Monday, June 11, 2012

Meditation 4: Having, Doing, Being


It is hard to be a shadow flitting across the face of the sun and disappearing from sight.  This flight of life is slowed by Having and Doing, but stopped by Being.  Our need to acquire "things" and to surround ourselves with mementos of the past is an attempt to Be someone, a person with an identity and a history.  We give ourselves a property qualification.  At the end of life all our possessions pass into other hands, just as our Being itself passes into the memories of others.

To seek one's Being in doing is more fulfilling and more true.  Through action we acquire skills instead of  "things."  These possessions come to life not in the having but the doing itself.  One becomes an accountant, for example, by learning how to read and write, how to handle numbers, how to analyze, judge and evaluate financial data.  It is by jumping through the appropriate hoops that accountants receive their qualification, and similarly for other professionals and skilled workers of all kinds.

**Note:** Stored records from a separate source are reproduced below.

Relaxed structures from a DFT study of the gas-phase ligand exchange SiH2Cl2 + Al(CH3)3 → SiHCl2CH3 + AlH(CH3)2

They can include metastable forms and fragments. Learned potentials proposed many of the starting structures.

The products' complex (1 Al, 3 C, 2 Cl, 11 H and 1 Si atoms, singlet), relaxed in ωB97X-D3(BJ):
18
pbc="F F F"
Cl -0.384 1.026 -1.404
Si -1.691 -0.615 -1.46
H -0.855 -0.39 1.22
H -2.761 -0.354 -0.491
Cl -2.514 -0.529 -3.332
Al 0.362 0.637 1.001
C -0.729 -2.177 -1.3
H 0.039 -2.221 -2.086
H -0.248 -2.246 -0.315
H -1.41 -3.032 -1.43
C 2.122 -0.146 0.647
H 2.801 0.575 0.161
H 2.61 -0.456 1.589
H 2.075 -1.041 0.003
C 0.171 2.459 1.684
H 0.423 2.502 2.759
H 0.846 3.166 1.172
H -0.858 2.841 1.579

Having looks for Being in the past.  Even dreams of making a fortune and buying all kinds of "things" have a backward looking cast, since the satisfaction that comes from possessions is always after he fact.  Doing looks for Being in the future, since actions have aims that the actions are designed to bring about.  Therefore, even though we are more secure in our own abilities than in our material possessions, we are not totally secure in either of them.  Being is something we wish to possess but never can attain completely while we are alive. Sometimes, however, on a sunny or rainy day, when we least expect it, something will appear that is so beautiful or sublime that it takes our selves away.  We forget our possessions and material worries.  We forget what we have to do.  For a moment, time is put away and we are left standing with the ground beneath our feet and the sky over our heads.  This may be as close to Being as we ever get.